* **PAGE EXCERPT**:
-- -- --
File: ExtremesData.Rd

package info (click to toggle)
fextremes 4032.84-1
links: PTS, VCS
area: main
in suites: forky, sid, trixie
size: 744 kB
sloc: makefile: 14
file content (328 lines) | stat: -rw-r--r-- 11,271 bytes
\name{ExtremesData}

\alias{ExtremesData}

\alias{emdPlot}
\alias{qqparetoPlot}

\alias{mePlot}
\alias{mrlPlot}
\alias{mxfPlot}

\alias{msratioPlot}

\alias{recordsPlot}
\alias{ssrecordsPlot}

\alias{sllnPlot}
\alias{lilPlot}

\alias{xacfPlot}

\alias{normMeanExcessFit} 
\alias{ghMeanExcessFit}   
\alias{hypMeanExcessFit}    
\alias{nigMeanExcessFit}    
\alias{ghtMeanExcessFit}    


\title{Explorative Data Analysis}


\description{

    A collection and description of functions for 
    explorative data analysis. The tools include 
    plot functions for empirical distributions, quantile 
    plots, graphs exploring the properties of exceedances 
    over a threshold, plots for mean/sum ratio and for 
    the development of records.
    \cr
    
    The functions are:
    
    \tabular{ll}{
    \code{emdPlot} \tab Plot of empirical distribution function, \cr
    \code{qqparetoPlot} \tab Exponential/Pareto quantile plot, \cr
    \code{mePlot} \tab Plot of mean excesses over a threshold, \cr
    \code{mrlPlot} \tab another variant, mean residual life plot, \cr
    \code{mxfPlot} \tab another variant, with confidence intervals, \cr
    \code{msratioPlot} \tab Plot of the ratio of maximum and sum, \cr   
    \code{recordsPlot} \tab Record development compared with iid data, \cr
    \code{ssrecordsPlot} \tab another variant, investigates subsamples, \cr
    \code{sllnPlot} \tab verifies Kolmogorov's strong law of large numbers, \cr
    \code{lilPlot} \tab verifies Hartman-Wintner's law of the iterated logarithm, \cr
    \code{xacfPlot} \tab ACF of exceedances over a threshold, \cr
    \code{normMeanExcessFit} \tab fits mean excesses with a normal density, \cr
    \code{ghMeanExcessFit} \tab fits mean excesses with a GH density, \cr   
    \code{hypMeanExcessFit} \tab fits mean excesses with a HYP density, \cr   
    \code{nigMeanExcessFit} \tab fits mean excesses with a NIG density, \cr  
    \code{ghtMeanExcessFit} \tab fits mean excesses with a GHT density. }   
    
}


\usage{
emdPlot(x, doplot = TRUE, plottype = c("xy", "x", "y", " "), 
    labels = TRUE, \dots)

qqparetoPlot(x, xi = 0, trim = NULL, threshold = NULL, doplot = TRUE, 
    labels = TRUE, \dots)

mePlot(x, doplot = TRUE, labels = TRUE, \dots)
mrlPlot(x, ci = 0.95, umin = mean(x), umax = max(x), nint = 100, doplot = TRUE, 
     plottype = c("autoscale", ""), labels = TRUE, \dots)  
mxfPlot(x, u = quantile(x, 0.05), doplot = TRUE, labels = TRUE, \dots)  
   
msratioPlot(x, p = 1:4, doplot = TRUE, labels = TRUE, \dots)
-- -- --
* **EXERCISE OBJECTIVE**: According to the ExtremesData.Rd file page, which function verifies Kolmogorov's strong law of large numbers?

* **GIVEN INFORMATION**:
-- -- --
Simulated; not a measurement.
{"material": "Cu(001) on Ti-ended Ti₃AlC₂(0001) (312 MAX structure)", "family": "metal films on conducting carbides and nitrides", "design": {"metal": "Cu(001)", "substrate": "Ti3AlC2(0001):Ti"}, "interface": "Cu(001) on Ti-ended Ti₃AlC₂(0001) (312 MAX structure)", "metal_structure": "fcc", "model": "A clean film on a clean face, at 0 K. It is strained to a common cell with at least six of its atoms to a layer, and never to a smaller one or a multiple of that, even where the two lattices match, so it usually meets the face at many different sites. The work of adhesion is the work to part them, or twice the metal's surface energy if that is less. The contact angle follows from it by the Young–Dupré equation.", "method": "r²SCAN+rVV10 with PAW at 450 eV, in the DFT code. The learned potential PET-MAD searched for the face's reconstruction and the film's placing, and DFT relaxed the lowest that it found, with the ceramic's lower half held and the film's outer layers rigid. There is no dipole correction. Each material's crystal and surface energy, and an insulator's band edges, were calculated once beforehand, and aren't among this design's timed runs.", "check_against_measurements": {"summary": "The work of adhesion was compared with published wetting, mostly read at second hand (Samsonov 1980, Xiao 1996, Nicholas 1998, Frage 2002, and others). Nearly all is of liquid drops, whose works were divided by 0.78, the median ratio of the liquids' measured tensions to the calculated surface energies. Only six pairs on these crystals were scored, too few for a verdict. Changes between Ag, Cu, Co and Ni on TiN were 0.89 J/m² off, against 1.68 for predicting none. The one change of substrate was 2.7 J/m² off, against a single doubtful angle for Co on ZrN, so the least change is supported only for a change of metal. On TiN and TiC, Ag, Cu, Co and Sn came out 0.5 to 1.2 J/m² too high. Pairs that reacted in the laboratory or were disputed were left out, though some are allowed here, such as Co on TiC. The angle was not scored, and the height is unchecked. Those six are all on the rock salt structure. Two that were found later, Cu on Mo₂C and Ag on Ti₂SnC, were missed by 0.1 and 0.2 J/m². The second was calculated to wet fully, so its value is just twice silver's surface energy. The other structures are unchecked, as are films of Sb, Bi and compounds.", "properties": {"work of adhesion": {"bar": "missed, with an error in a change of 1.30 J/m² where at most 0.45 was allowed, on 4 independent changes where 8 were needed", "least_change_taken_as_resolved": "1.5 J/m²"}}}, "warnings": ["This face's ending names its highest atoms, or an ionic crystal's highest cation, which needn't make up its whole outer plane."], "caution": "Some of these results are doubtful; see the notes after them.", "work_of_adhesion_J_per_m2": 4.04, "work_to_part_J_per_m2": 4.21, "work_to_part_before_sides_relax_J_per_m2": 4.28, "work_to_part_by_PET_MAD_J_per_m2": 3.9, "given_back_as_sides_relax_J_per_m2": {"film": 0.04, "ceramic": 0.04}, "contact_angle_degrees": 0, "metal_surface_energy_J_per_m2": 2.02, "ceramic_surface_energy_mean_of_both_faces_J_per_m2": 2.29, "first_layer_above_highest_ceramic_atom_angstrom": 2.14, "first_layer_to_nearest_ceramic_atom": {"Cu–Ti": {"least_angstrom": 2.56, "mean_angstrom": 2.6, "film_atoms": 6, "film_atoms_near_the_least": 6, "near_means_within_angstrom": 0.35}, "Cu–C": {"least_angstrom": 3.28, "mean_angstrom": 3.4, "film_atoms": 6, "film_atoms_near_the_least": 6, "near_means_within_angstrom": 0.35}, "Cu–Al": {"least_angstrom": 9.15, "mean_angstrom": 9.23, "film_atoms": 6, "film_atoms_near_the_least": 6, "near_means_within_angstrom": 0.35}}, "in_the_top_angstrom_of_a_cell_of_the_bare_face": "1 Ti", "area_angstrom2": 40.6, "film_principal_strains": [0.0538, 0.014], "angle_as_laid_between_film_shortest_in_plane_bond_and_face_shortest_repeat_degrees": 0.0, "k_mesh": [5, 3, 1], "crystals": ["Ti₃AlC₂ is indexed in P63/mmc, with a = 3.064 Å, c = 18.600 Å, as DFT relaxed it. It started from the Materials Project's entry mp-3747, which PET-MAD relaxed first."], "structure_relaxed_by_PET_MAD": {"cell_angstrom": [[4.596, -2.653, 0.0], [1.532, 7.96, 0.0], [0.0, 0.0, 34.687]], "elements": ["Ti", "Ti", "Ti", "Ti", "Ti", "C", "C", "C", "C", "C", "Ti", "Ti", "Ti", "Ti", "Ti", "C", "C", "C", "C", "C", "Ti", "Ti", "Ti", "Ti", "Ti", "Al", "Al", "Al", "Al", "Al", "Ti", "Ti", "Ti", "Ti", "Ti", "C", "C", "C", "C", "C", "Ti", "Ti", "Ti", "Ti", "Ti", "C", "C", "C", "C", "C", "Ti", "Ti", "Ti", "Ti", "Ti", "Al", "Al", "Al", "Al", "Al", "Cu", "Cu", "Cu", "Cu", "Cu", "Cu", "Cu", "Cu", "Cu", "Cu", "Cu", "Cu", "Cu", "Cu", "Cu", "Cu", "Cu", "Cu", "Cu", "Cu", "Cu", "Cu", "Cu", "Cu"], "positions_angstrom": [[4.588, 0.859, 21.827], [3.079, -1.754, 21.827], [1.544, 0.873, 21.795], [3.096, 3.567, 21.801], [1.519, 6.144, 21.8], [1.527, 4.401, 20.723], [4.601, -0.892, 20.722], [3.068, 1.774, 20.741], [4.608, 4.43, 20.723], [1.526, -0.898, 20.74], [3.066, 5.305, 19.432], [1.534, 2.649, 19.431], [4.594, 2.646, 19.432], [0.001, -0.006, 19.431], [3.063, -0.004, 19.435], [4.595, 0.879, 18.132], [3.064, -1.773, 18.132], [1.534, 0.878, 18.131], [3.065, 3.533, 18.131], [1.532, 6.185, 18.131], [1.531, 4.417, 17.055], [4.595, -0.89, 17.056], [3.063, 1.764, 17.054], [4.596, 4.418, 17.055], [1.531, -0.89, 17.054], [3.063, 5.306, 14.765], [1.53, 2.653, 14.766], [4.594, 2.652, 14.765], [-0.002, -0.0, 14.766], [3.063, -0.001, 14.765], [1.532, 4.422, 12.473], [4.596, -0.884, 12.473], [3.064, 1.769, 12.473], [4.596, 4.422, 12.473], [1.532, -0.884, 12.473], [4.596, 0.884, 11.401], [4.596, 6.191, 11.401], [1.532, 0.884, 11.401], [3.064, 3.538, 11.401], [1.532, 6.191, 11.401], [3.064, 5.307, 10.104], [1.532, 2.653, 10.104], [4.596, 2.653, 10.104], [4.596, -2.653, 10.104], [3.064, 0.0, 10.104], [1.532, 4.422, 8.824], [4.596, -0.884, 8.824], [3.064, 1.769, 8.824], [4.596, 4.422, 8.824], [1.532, -0.884, 8.824], [4.596, 0.884, 7.735], [4.596, 6.191, 7.735], [1.532, 0.884, 7.735], [3.064, 3.538, 7.735], [1.532, 6.191, 7.735], [3.064, 5.307, 5.5], [1.532, 2.653, 5.5], [4.596, 2.653, 5.5], [6.128, 5.307, 5.5], [3.064, -0.0, 5.5], [4.97, -1.1, 23.993], [6.26, 1.067, 23.974], [7.599, 3.256, 23.959], [7.386, -2.495, 23.957], [4.046, 2.405, 23.959], [5.271, 4.658, 23.973], [3.231, -1.578, 25.725], [4.515, 0.645, 25.726], [5.802, 2.855, 25.682], [5.55, -2.902, 25.657], [6.822, -0.701, 25.656], [8.089, 1.509, 25.681], [5.03, -1.133, 27.406], [6.306, 1.078, 27.406], [7.583, 3.289, 27.406], [7.328, -2.46, 27.406], [4.008, 2.405, 27.406], [5.285, 4.616, 27.406], [3.242, -1.576, 29.187], [4.519, 0.636, 29.187], [5.796, 2.847, 29.187], [5.54, -2.902, 29.187], [6.817, -0.691, 29.187], [8.094, 1.52, 29.187]]}, "structure_relaxed_by_DFT": {"cell_angstrom": [[4.596, -2.653, 0.0], [1.532, 7.96, 0.0], [0.0, 0.0, 34.687]], "elements": ["Ti", "Ti", "Ti", "Ti", "Ti", "C", "C", "C", "C", "C", "Ti", "Ti", "Ti", "Ti", "Ti", "C", "C", "C", "C", "C", "Ti", "Ti", "Ti", "Ti", "Ti", "Al", "Al", "Al", "Al", "Al", "Ti", "Ti", "Ti", "Ti", "Ti", "C", "C", "C", "C", "C", "Ti", "Ti", "Ti", "Ti", "Ti", "C", "C", "C", "C", "C", "Ti", "Ti", "Ti", "Ti", "Ti", "Al", "Al", "Al", "Al", "Al", "Cu", "Cu", "Cu", "Cu", "Cu", "Cu", "Cu", "Cu", "Cu", "Cu", "Cu", "Cu", "Cu", "Cu", "Cu", "Cu", "Cu", "Cu", "Cu", "Cu", "Cu", "Cu", "Cu", "Cu"], "positions_angstrom": [[4.579, 0.864, 21.797], [3.071, -1.749, 21.798], [1.538, 0.878, 21.766], [3.085, 3.566, 21.784], [1.515, 6.155, 21.785], [1.524, 4.413, 20.711], [4.594, -0.886, 20.7], [3.06, 1.777, 20.719], [4.598, 4.43, 20.711], [1.521, -0.889, 20.719], [3.061, 5.309, 19.416], [1.53, 2.655, 19.42], [4.591, 2.65, 19.416], [-0.005, -0.004, 19.42], [3.059, -0.0, 19.411], [4.591, 0.884, 18.13], [3.06, -1.769, 18.13], [1.528, 0.884, 18.127], [3.061, 3.538, 18.128], [1.528, 6.19, 18.128], [1.528, 4.422, 17.053], [4.592, -0.884, 17.053], [3.06, 1.77, 17.052], [4.593, 4.423, 17.053], [1.527, -0.884, 17.052], [3.064, 5.309, 14.765], [1.532, 2.655, 14.765], [4.595, 2.655, 14.765], [-0.0, 0.002, 14.765], [3.063, 0.002, 14.765], [1.532, 4.422, 12.473], [4.596, -0.884, 12.473], [3.064, 1.769, 12.473], [4.596, 4.422, 12.473], [1.532, -0.884, 12.473], [4.596, 0.884, 11.401], [4.596, 6.191, 11.401], [1.532, 0.884, 11.401], [3.064, 3.538, 11.401], [1.532, 6.191, 11.401], [3.064, 5.307, 10.104], [1.532, 2.653, 10.104], [4.596, 2.653, 10.104], [4.596, -2.653, 10.104], [3.064, 0.0, 10.104], [1.532, 4.422, 8.824], [4.596, -0.884, 8.824], [3.064, 1.769, 8.824], [4.596, 4.422, 8.824], [1.532, -0.884, 8.824], [4.596, 0.884, 7.735], [4.596, 6.191, 7.735], [1.532, 0.884, 7.735], [3.064, 3.538, 7.735], [1.532, 6.191, 7.735], [3.064, 5.307, 5.5], [1.532, 2.653, 5.5], [4.596, 2.653, 5.5], [6.128, 5.307, 5.5], [3.064, -0.0, 5.5], [4.983, -1.11, 23.953], [6.266, 1.062, 23.955], [7.597, 3.236, 23.936], [7.39, -2.498, 23.914], [4.061, 2.415, 23.936], [5.275, 4.654, 23.955], [3.236, -1.573, 25.672], [4.514, 0.636, 25.672], [5.803, 2.844, 25.65], [5.556, -2.912, 25.611], [6.829, -0.704, 25.611], [8.095, 1.512, 25.65], [5.032, -1.137, 27.334], [6.309, 1.074, 27.334], [7.586, 3.285, 27.334], [7.33, -2.464, 27.334], [4.011, 2.401, 27.334], [5.288, 4.612, 27.334], [3.245, -1.579, 29.114], [4.522, 0.632, 29.114], [5.798, 2.843, 29.114], [5.543, -2.906, 29.114], [6.82, -0.695, 29.114], [8.096, 1.516, 29.114]]}, "work_of_adhesion_is_capped": "The calculated work to part is larger than the metal's own work of cohesion, so the work of adhesion is the latter. The work to part is the interface's, and a margin of under about 0.1 J/m² doesn't settle which would break first.", "notes_on_the_results": {"known_limit": "The work to part is the strained film's, while the metal's surface energy is the unstrained one. The contact angle, the cap on the work of adhesion and any interface energy therefore mix the two, and may be biased where the strain changes the film's area by over 5%, as it does in this cell. The size of that bias wasn't calculated. "}, "run_times": ["search of a film's placings with PET-MAD (84 atoms): 55 s on 16 vCPUs (AMD EPYC).", "r²SCAN+rVV10 relaxation of a slab, 5 runs (24 to 84 atoms): 41 to 150 s each on 16 vCPUs (AMD EPYC, Intel Xeon)."]}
-- -- --
* **RESPONSE FOR THIS EXERCISE**: sllnPlot